Closed
Description
Code taken from #79451.
#![feature(min_const_generics, array_value_iter)]
use std::array::IntoIter;
use std::mem::MaybeUninit;
pub fn zip<T, U, const N: usize>(lhs: [T; N], rhs: [U; N]) -> [(T, U); N] {
let mut dst = MaybeUninit::<[(T, U); N]>::uninit();
let ptr = dst.as_mut_ptr() as *mut (T, U);
for (idx, (lhs, rhs)) in IntoIter::new(lhs).zip(IntoIter::new(rhs)).enumerate() {
unsafe { ptr.add(idx).write((lhs, rhs)) }
}
unsafe { dst.assume_init() }
}
pub fn zip_8xu64(lhs: [u64; 8], rhs: [u64; 8]) -> [(u64, u64); 8] {
zip(lhs, rhs)
}
Godbolt (llvm-ir / asm): https://godbolt.org/z/Yq7W98
It seems that llvm is unable to eliminate the memcpys and thus results in suboptimal code.
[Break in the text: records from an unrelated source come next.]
{"compound": "Zr2TaVN4", "space_group": "P3m1", "method": "r2SCAN", "cell volume per atom [Å³ per atom]": 10.8}
{"compound": "Ag2CdPbS2Se2", "space_group": "Fmm2", "system": "+2.4% shear strain between [100] and [010]", "method": "HSE12+SOC", "remark": "doubtful", "calculated electronic band gap [eV]": 0.52}
{"compound": "MoCr7", "space_group": "I4/mmm", "system": "+2% biaxial strain in the (001) plane", "method": "r2SCAN", "cell volume per atom [Å³ per atom]": 12.3}
{"compound": "ZnBiI", "space_group": "Cmcm, orthorhombic", "system": "+1.6% uniaxial strain along [001]", "method": "HSE06+D3(BJ)", "calculated electronic band gap [eV]": 0.42}
{"compound": "AgIn2BiS2", "space_group": "I-4m2, tetragonal", "method": "MACE-MPA-0 (machine-learned potential)", "polycrystalline shear modulus in the Voigt-Reuss-Hill approximation [GPa]": 11.97, "Young's modulus E in the Hill approximation [GPa]": 33.04, "C11 [GPa]": 60.62, "C12 [GPa]": 37.07, "C13 [GPa]": 41.04, "C33 [GPa]": 55.24}
{"compound": "HfGa5", "space_group": "Cmmm", "method": "HSE06", "lowest optical phonon frequency at Γ (imaginary shown as negative) [cm^-1]": 46.01}
{"compound": "RbK2H2F", "space_group": "I4/mmm", "system": "+1.5% biaxial strain in the (001) plane, other dimensions held", "method": "optB88-vdW", "calculated smallest direct gap [eV]": 3.881}
{"compound": "WRu3Si4", "space_group": "R3, rhombohedral", "method": "LDA", "ΔHf [eV atom⁻¹]": -0.54}
{"compound": "ordered Mg0.5Zn0.5O", "space_group": "Pmn21, orthorhombic", "system": "+0.8% biaxial strain in the (001) plane", "method": "optPBE-vdW", "strain energy [meV atom⁻¹]": 0.755, "⟨σ∥⟩ (tension positive) [GPa]": 1.079}
{"compound": "CsRbLiBi", "space_group": "P21/m, monoclinic", "method": "r2SCAN", "remark": "doubtful", "direction-averaged hole mass mh (harmonic mean) [mₑ]": 2.223}
{"compound": "VZr2Se2S4", "space_group": "C2/m", "method": "HSE12s", "remark": "doubtful: it includes the strain energy of another functional's geometry", "ΔE_mix vs. P-31m VZr2S6 and P-31m VZr2Se6 [meV atom⁻¹]": -19.41}
{"compound": "Cs2Li2ThO4", "space_group": "C2/m, monoclinic", "method": "PBEsol", "direction-averaged hole mass mh (harmonic mean) [mₑ]": 2.423, "polycrystalline shear modulus in the Voigt-Reuss-Hill approximation [GPa]": 23.56, "Young's modulus E in the Hill approximation [GPa]": 61.45, "Voigt-Reuss-Hill Poisson ratio ν_VRH": 0.304, "longitudinal acoustic velocity (polycrystalline average) [km/s]": 3.662}
{"compound": "CaCu2Al3", "space_group": "P6/mmm, hexagonal", "method": "vdW-DF2", "ΔHf [eV atom⁻¹]": -0.38}
{"compound": "La2AuAg3", "space_group": "Pmm2, orthorhombic", "system": "at 1 GPa", "method": "OFR2", "cell volume per atom [Å³ per atom]": 23.3}
{"compound": "FeAsS4", "space_group": "C2/m", "method": "rVV10", "remark": "not the ground state", "lowest optical phonon frequency at Γ (imaginary shown as negative) [cm^-1]": 131.8}
{"compound": "Y4LiZn", "space_group": "P4/mmm, tetragonal", "method": "HSE06", "C33 [GPa]": 70.99, "C44 [GPa]": 36.17, "Voigt-Reuss-Hill Poisson ratio ν_VRH": 0.209, "longitudinal acoustic velocity (polycrystalline average) [km/s]": 4.413, "polycrystalline shear wave velocity [km/s]": 2.677, "Debye temperature from elastic constants [K]": 291.3}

Also there are dead stores which haven't been eliminated as well:
store i64 8, i64* %_7.sroa.0.sroa.0.i.sroa.5.0..sroa_idx33, align 8
store i64 8, i64* %_7.sroa.0.sroa.5.0._7.sroa.0.0..sroa_cast.sroa_idx106.i, align 8
store i64 8, i64* %_7.sroa.0.sroa.0.i.sroa.4.0..sroa_idx31, align 8
store i64 8, i64* %_7.sroa.0.sroa.4.0._7.sroa.0.0..sroa_cast.sroa_idx104.i, align 8
A not quite equivalent c++ example produces "optimal" code where no memcpy/dead stores occurs: https://godbolt.org/z/sdfa13
EDIT:
On second thought, I'd assume that LLVM's GVN pass should have eliminated the memcpys but it seems that this isn't supported?